| Brief |
Repeat exactly the lines below that lie between the line with "Q: What does HISS" and the line with "Answer: calculated band-gap energy 0.93 eV", counting both of those lines as part of the answer.

Records from a dataset

***

Simulation summary

Calculations on a neutral In-on-Ga antisite defect in monoclinic ordered In0.75Ga0.25Te0.25S0.75 in No. 6 (relative to the pure elements, supercell of 32 atoms) with GGA-PBEsol yield a defect formation enthalpy ΔH_f of 0.00 eV.

Calculations on triclinic Sc4V3FeO12 in No. 2 with r²SCAN yield an enthalpy of formation of -3.09 eV/atom.

With HSE, we obtain for a neutral missing Te atom in rhombohedral ordered Hg0.5Cd0.5S0.5Te0.5 in No. 160 (relative to the pure elements, supercell of 28 atoms) (remark: doubtful: it includes the strain energy of another functional's geometry) a defect formation enthalpy ΔH_f of 1.44 eV.

Calculations on a neutral Rh vacancy (site 1 of 2) in Y4Rh3Au in P4/mmm (32-atom cell, from the pure elements) with r²SCAN yield a defect formation enthalpy ΔH_f of 1.84 eV.

Calculations on a Si atom occupying a C lattice site in rhombohedral RbCrC2O6 in No. 148 (on 1 of 8 sublattice sites) with evGW@r2SCAN yield a calculated largest spacing between adjacent energy levels near the Fermi level of 6.483 eV and a calculated HOMO-LUMO energy gap ΔE_HL of 6.483 eV.

With DSH, we obtain for an Y atom occupying a La lattice site in monoclinic Rb2AcLaSe4 in No. 10 (on 1 of 4 sublattice sites) a calculated largest spacing between adjacent energy levels near the Fermi level of 3.927 eV and a calculated HOMO-LUMO energy gap ΔE_HL of 3.927 eV.

With r²SCAN, we obtain for the (100) surface plane of tetragonal Lu2Au2Sn in No. 136 (11.6 Å thick layer) an E_surf of 1.35 J m-2.

Calculations on a Co atom occupying a Zn lattice site in stannite Cu2ZnSiTe4 in No. 121 (on 1 of 4 sublattice sites) with r²SCAN yield a unit-cell edge length a of 5.970 angstrom, a lattice constant c of 11.86 angstrom, an average bond length at the dopant site (4 nearest neighbors) of 2.607 angstrom and a volumetric strain based on volume per atom of -0.588 %.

Formula & Space group & System & Theory & Result & expt. \\
\hline
Ag2I4BrCl & Pm & - & DSH & calculated smallest valence-to-conduction band gap at the same k-point 3.034 eV & - \\
B-Ta2O5 & - & -3% uniaxial deformation along [100] & evGW@r2SCAN & calculated smallest valence-to-conduction band gap at the same k-point 5.713 eV & unstrained Ta2O5 (Amm2): band gap = 4.0 eV (powder, diffuse reflectance) \\
Ti2I5Br & Amm2 & biaxially strained by +2% in the (001) plane & HSE06+D3 & calculated smallest valence-to-conduction band gap at the same k-point 1.584 eV; energy relative to the unstrained structure 2.480 meV/atom; average of the two in-plane principal stresses (tension taken as positive) 0.674 GPa & - \\
Th4N2Sb2SO & C222 & cell parameters taken from Th4N2Bi2SO & hybrid DFT (HSE06) & calculated smallest valence-to-conduction band gap at the same k-point 0.815 eV & - \\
* ScInSi<sub>2</sub> (P-3m1): r2SCAN formation energy per atom -0.20 eV/atom
* Pd<sub>5</sub>S (C2/m): PBEsol lowest zone-centre optic mode frequency (negative when imaginary) -118.1 cm⁻¹
* YOBr (P4/nmm): optB88-vdW volume per atom 20.3 A^3/atom
* C<sub>26</sub>H<sub>8</sub>I<sub>2</sub>F<sub>14</sub>N<sub>2</sub>O<sub>4</sub> (P-1): optB88-vdW (remark: doubtful: it includes the strain energy of another functional's geometry) formation energy per atom -0.69 eV/atom
* Nb2TiSiC4 (P3m1): r2SCAN+SOC electronic density of states near the Fermi level (within about 0.2 eV) 0.448 states/eV per atom
* Ca<sub>4</sub>La<sub>4</sub>Sb<sub>3</sub>As (Amm2): MACE-MPA-0 (machine-learned potential) lowest zone-centre optic mode frequency (negative when imaginary) 27.69 cm⁻¹
* ZrTiO4 (I41md), at 6 GPa: PBEsol (remark: without LO-TO splitting) highest-frequency Γ mode without LO–TO splitting 819 cm⁻¹ [expt.: ZrTiO4 (zirconium titanate, Zr/Ti disordered, Pbcn) at ambient pressure: highest zone-centre phonon = 790 cm⁻¹ (powder, Raman spectroscopy)]
* CuAlTe<sub>2</sub> (Ama2): HSE06 energy relative to the ordered I-42d structure 42.72 meV/atom
* Ti<sub>2</sub>Pd<sub>3</sub>NiGe<sub>3</sub> (Amm2), biaxially strained by -2.25% in the (001) plane: r2SCAN volume per atom 14.8 A^3/atom
* PO2 (Im-3): LDA (remark: doubtful) m<sub>e</sub>* 6.51 m_e
* InSb (P6<sub>3</sub>/mmc): SevenNet-l3i5 (machine-learned potential) volume per atom 29.6 A^3/atom [expt.: InSb (F-43m): volume = 33.98 Å³/atom (diffraction)]
* AgIn<sub>8</sub>Bi<sub>2</sub> (C2/m), biaxially strained by -3.6% in the (100) plane: PBEsol largest Bi–ligand distance in the first coordination shell 3.783 angstrom, strain along the (100) plane normal 7.562 %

{"compound": "Tl2GeS4", "space_group": "P21/c", "method": "r2SCAN+rVV10", "maximum acousto-optical figure of merit n⁶p²/(ρv³) for longitudinal sound waves [10⁻¹⁵ s³/kg]": 304.88, "highest value of the Brillouin figure n⁷p²/(ρv) [10⁻⁹ m² s/kg]": 3730.2, "mean refractive index change per unit pressure [10⁻³ per GPa]": 89.27}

First-principles data

Q: What does HISS give for MoYGe (space group P4/nmm)?
A: The net magnetization is 0.17 μB per atom.

Task: estimate the PBEsol on HSE06 bands + spin-orbit coupling result for AlZnPSe (space group R3m) (under biaxial strain of +2.4% in the (0001) plane).
Answer: directionally averaged electron mobility at 300 K 242.8 cm2/V·s, mean electron mobility in the plane of strain at 300 K 255.9 cm2/V·s, electron mobility perpendicular to the strained plane at 300 K 216.7 cm2/V·s, orientation-averaged mobility of holes at 300 K 103.7 cm2/V·s, average hole mobility in the strained plane at 300 K 45.76 cm2/V·s and μ_h (300 K, perpendicular to the strained plane) 219.6 cm2/V·s

Task: estimate the HISS result for SbSO (space group I4/mmm) (under uniaxial strain of +2% in the [110] direction, other dimensions fixed) (remark: without LO-TO splitting).
Answer: ω_max(Γ) 562 cm⁻¹

Task: estimate the PBEsol0 result for ZnHg2SeTe2 (space group Imm2) (1.5 GPa).
Answer: calculated band-gap energy 0.93 eV

Q: What does r2SCAN give for Mn2C (space group I4/mcm) (on the lattice of Mn2B) (remark: without LO-TO splitting)?
A: The ω_max(Γ) is 495 cm⁻¹.

Task: estimate the PET-MAD-S 1.6 (machine-learned potential) result for MgHfF6 (space group Fm-3m).
Answer: Voigt–Reuss–Hill shear modulus 39.75 GPa, VRH Young's modulus 102.2 GPa, second-order elastic constant C11 200.9 GPa, second-order elastic constant C12 18.55 GPa, second-order elastic constant C44 21.04 GPa and Poisson's ratio (Voigt–Reuss–Hill average) 0.285

Task: estimate the PBEsol result for LiCl (space group P63/mmc).
Answer: static k value 10.0
In the lab, LiCl (Fm-3m) shows a static permittivity of 11.95.

Task: estimate the r2SCAN result for ZnMgKBO3Br2 (space group R3) (remark: without LO-TO splitting).
Answer: ω_max(Γ) 1267 cm⁻¹

Q: What does HSE06 give for CuZr3N (space group Pmmm)?
A: The average volume per atom is 17.3 Å3/atom.

Q: What does PBEsol give for RuCoCaGe2 (space group I-4m2)?
A: The formation enthalpy is -0.51 eV/atom.

Q: What does MACE-MPA-0 (machine-learned potential) give for Zn3Be2Se5 (space group R3m)?
A: The minimum optical phonon frequency ω_min at the Γ point (imaginary modes negative) is 40.52 cm⁻¹.

Q: What does GAM give for RbCsS (space group P42/mmc)?
A: The average volume per atom is 44.4 Å3/atom.

Task: estimate the r2SCAN-L result for InAg2Hf (space group Fm-3m).
Answer: formation enthalpy 0.01 eV/atom

Task: estimate the HSE06 result for ZrS (space group P4/nmm) (under biaxial strain of +1.6% in the (110) plane).
Answer: density of electronic states g(E) within roughly 0.2 eV on either side of the Fermi level 0.553 states/eV per atom

Q: What does PBEsol give for Cu2NiTa (space group P4mm)?
A: The formation enthalpy is -0.02 eV/atom.

Task: estimate the PBEsol result for SnIn2ZnO6 (space group R3).
Answer: formation enthalpy -1.60 eV/atom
amorphous La40O60, Ge-for-La substitution (Ge_La); hybrid DFT (HSE06) (remark: this method missed its lab check; a learned potential made the glass); SD of vertical charge transition level from E_VBM across defect sites (q: 0 → +1) 0.74 eV; SD of vertical charge transition level from E_VBM across defect sites (q: 0 → -1) 0.44 eV; SD of vertical charge transition level from E_VBM across defect sites (q: -1 → 0) 0.39 eV
a-In0.1429Ga0.1429Zn0.1429O0.5714, Sn replacing In (SnIn); hybrid DFT (HSE06) (remark: this method missed its lab check; a learned potential made the glass); SD of vertical charge transition level from E_VBM across defect sites (q: -1 → 0) 0.21 eV
amorphous Ta28.57O71.43, Pd-for-Ta substitution (Pd_Ta); hybrid DFT (HSE06) (remark: this method missed its lab check; a learned potential made the glass; only 2 of 6 sites gave a value); SD of vertical charge transition level from E_VBM across defect sites (q: -3 → -4) 0.14 eV
amorphous Hf33.33O66.67, S-for-Hf substitution (S_Hf); hybrid DFT (HSE06) (remark: this method missed its lab check; a learned potential made the glass); SD of vertical charge transition level from E_VBM across defect sites (q: +1 → 0) 0.25 eV; SD of vertical charge transition level from E_VBM across defect sites (q: -1 → 0) 0.24 eV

***

| Task solution |
Q: What does HISS give for MoYGe (space group P4/nmm)?
A: The net magnetization is 0.17 μB per atom.

Task: estimate the PBEsol on HSE06 bands + spin-orbit coupling result for AlZnPSe (space group R3m) (under biaxial strain of +2.4% in the (0001) plane).
Answer: directionally averaged electron mobility at 300 K 242.8 cm2/V·s, mean electron mobility in the plane of strain at 300 K 255.9 cm2/V·s, electron mobility perpendicular to the strained plane at 300 K 216.7 cm2/V·s, orientation-averaged mobility of holes at 300 K 103.7 cm2/V·s, average hole mobility in the strained plane at 300 K 45.76 cm2/V·s and μ_h (300 K, perpendicular to the strained plane) 219.6 cm2/V·s

Task: estimate the HISS result for SbSO (space group I4/mmm) (under uniaxial strain of +2% in the [110] direction, other dimensions fixed) (remark: without LO-TO splitting).
Answer: ω_max(Γ) 562 cm⁻¹

Task: estimate the PBEsol0 result for ZnHg2SeTe2 (space group Imm2) (1.5 GPa).
Answer: calculated band-gap energy 0.93 eV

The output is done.